Kavi Pradeep. Click for bigger pic!
It was a generation that invested in values, one which believed in India and a future filled with hope. And if all those ideals have gone now, following in their wake are those who held them in high esteem, the latest being Kavi Pradeep, immortalised by his Ai mere watan ke logon.

But maybe it doesn't make sense grieving at his passing for Kavi Pradeep's was a life well-lived and complete; longevity would have meant little to him anyway.

The Dadasaheb Phalke conferred on him earlier this year was a fitting finale, though perhaps half a century overdue.
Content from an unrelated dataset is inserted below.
Calculated properties

Crystal & Symmetry & System & Theory & Magnetic moment per atom [μB per atom] \\
\hline
chromium tantalum carbide (Cr$_3$Ta$_3$C$_4$) & No. 164 & under 5 GPa pressure & LAK & 0.60 \\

When you brace yourself to meet someone who wrote songs fired by the spirit of patriotism, and suffused with altruism, you would expect an intense, serious person. In that sense, Kavi Pradeep is a disappointment. For he was a jovial, loveable man who tended to be just a little impatient.

Like many of those of his time, there was a gentility about him that often showed up in the self-deprecating way he played down his achievements whenever possible. But still, in a rare mood of gravity, he spoke of the time he wrote the song that made him so famous.
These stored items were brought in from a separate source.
{"compound": "W2Se3S", "system": "two-dimensional crystal, biaxial strain ε∥ = -1%", "method": "HSE06@PBE", "E_vac − E_CBM [eV]": 3.19}
{"compound": "GeInSbTe4", "system": "sheet", "method": "GGA-PBEsol", "remark": "doubtful", "E_vac − E_CBM [eV]": 5.06}
{"compound": "WMoS4", "system": "sheet", "method": "PBE0@PBE", "E_vac − E_CBM [eV]": 3.45}
{"compound": "copper(I) bromide", "system": "two-dimensional crystal", "method": "LDA", "E_vac − E_CBM [eV]": 3.27}
{"compound": "Sb4S3Se3", "system": "two-dimensional crystal", "method": "HSE06", "remark": "doubtful", "E_vac − E_CBM [eV]": 4.41}
{"compound": "GeSc2Te4", "system": "two-dimensional crystal", "method": "HSEsol", "E_vac − E_CBM [eV]": 4.27}
{"compound": "GST124", "system": "two-dimensional crystal, +1% uniaxial strain along the shortest lattice vector", "method": "RPBE", "E_vac − E_CBM [eV]": 3.87}
{"compound": "Sn2PtS4Se2", "system": "two-dimensional crystal, biaxial strain ε∥ = -1.6%", "method": "GGA-PBEsol", "E_vac − E_CBM [eV]": 4.79}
First-principles data

Co2Hf3Si3 (No. 63), no spin by DFT-r2SCAN => heat of formation -0.81 eV/atom
Ta3B2 (P4/mbm) by DFT-r2SCAN => heat of formation -0.74 eV/atom
Ti3CS (No. 63) by DFT-r2SCAN => heat of formation -1.17 eV/atom
BiCa2F (No. 14) by r2SCAN+rVV10 => heat of formation -2.28 eV/atom
In2Au2Sr (No. 62) by DFT-r2SCAN => heat of formation -0.64 eV/atom
TaMoN (P4/nmm) by DFT-r2SCAN => heat of formation -0.89 eV/atom
Ti4NbC4 (I4/m) by DFT-r2SCAN => heat of formation -0.88 eV/atom
Ba2Ca2As2O (I4/mmm) by DFT-r2SCAN => heat of formation -1.97 eV/atom
Y3Rh2Si3 (Cmcm) by DFT-r2SCAN => heat of formation -1.06 eV/atom
Bi8Te3 (R-3m) by rev-vdW-DF2 => heat of formation -0.10 eV/atom
Ga2Al4O10 (No. 58) by DFT-r2SCAN => heat of formation -2.61 eV/atom
Gd2CdSe4 (Fd-3m) by DFT-r2SCAN => heat of formation -1.74 eV/atom
KVN2 (Fd-3m) by DFT-r2SCAN => heat of formation -0.91 eV/atom
NiCaNaH6 (No. 216) by DFT-r2SCAN => heat of formation -0.38 eV/atom
AgCu2Pr2 (No. 65) by DFT-r2SCAN => heat of formation -0.21 eV/atom
stannite InZn2CuS4 by DFT-r2SCAN => heat of formation -0.81 eV/atom
ZrUC2 (No. 166) by DFT-r2SCAN => heat of formation -0.63 eV/atom
MoTbB4 (No. 55) by DFT-r2SCAN => heat of formation -0.69 eV/atom
YI2Cl (No. 12) by r2SCAN+rVV10 => heat of formation -1.96 eV/atom
K2BiF5 (Pnma) by r2SCAN+rVV10 => heat of formation -2.88 eV/atom
Ca2K3SbO6 (No. 12) by DFT-r2SCAN => heat of formation -2.26 eV/atom
Na2La2Ti3O10 (I4/mmm) by DFT-r2SCAN => heat of formation -3.29 eV/atom
Ca2Ba2Sb2O (No. 139) by r2SCAN+rVV10 => heat of formation -1.92 eV/atom
RbSrI3 (Cmcm) by r2SCAN+rVV10 => heat of formation -1.87 eV/atom
ZrNa2Br6 (No. 148) by r2SCAN+rVV10 => heat of formation -1.69 eV/atom
FeCo2Li3O6 (No. 12) by r2SCAN+U => heat of formation -1.71 eV/atom
titanium aluminium carbide 312 (No. 194) by DFT-r2SCAN => heat of formation -0.88 eV/atom
Cs2KAsF6 (Fm-3m) by DFT-r2SCAN => heat of formation -2.70 eV/atom
zircon-type calcium chromate(VI) by DFT-r2SCAN => heat of formation -2.53 eV/atom [measured: formation enthalpy -1379.1 kJ/mol, or -2.3822 eV/atom (single crystal, 298 K)]
antifluorite dirubidium telluride (No. 225) by r2SCAN+rVV10 => heat of formation -1.19 eV/atom
tetragonal indium(II) telluride (No. 140) by DFT-r2SCAN => heat of formation -0.39 eV/atom [measured: formation enthalpy -0.373 eV/atom (298 K)]
GaLiSi2O6 clinopyroxene (No. 15) by DFT-r2SCAN => heat of formation -2.71 eV/atom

He was walking on the Matunga sidewalk one day and was filled by a sense of oneness with the pavement dwellers there. The words, Ai mere watan ke logon, on the flap of a box he was carrying then.

Of course, the words changed context when the song was finally written down, it allegedly had the two Mangeshkar sisters wrangling over it, and which brought tears to the eyes of then prime minister Jawaharlal Nehru.

But while he himself wrote about meaning and the benefit of mankind, he was never one to criticise the writers of today though he didn't mind mildly chastising them.

"I didn't waste my life writing only about sex, lust, love, romance and all that. Love is but a part of life, and the love written about today talks about love between the sexes only. But do young men and women have a monopoly where love is concerned? Aren't there different kinds of love -- that between a mother and her children a father and his children, between a brother and sister between a bhakt and his deity, between a man and his motherland?

Lata Mangeshkar.
"I chose to write about all these different kinds of love. The saint-poetess Mirabai wasn't married to Krishna but she loved him and spent her life singing about him... Perhaps it was the atmosphere in which we lived that evoked patriotic feelings in us, but then, in those days, we had good upbringing, good grooming and good command over the language. That is why our work was also good."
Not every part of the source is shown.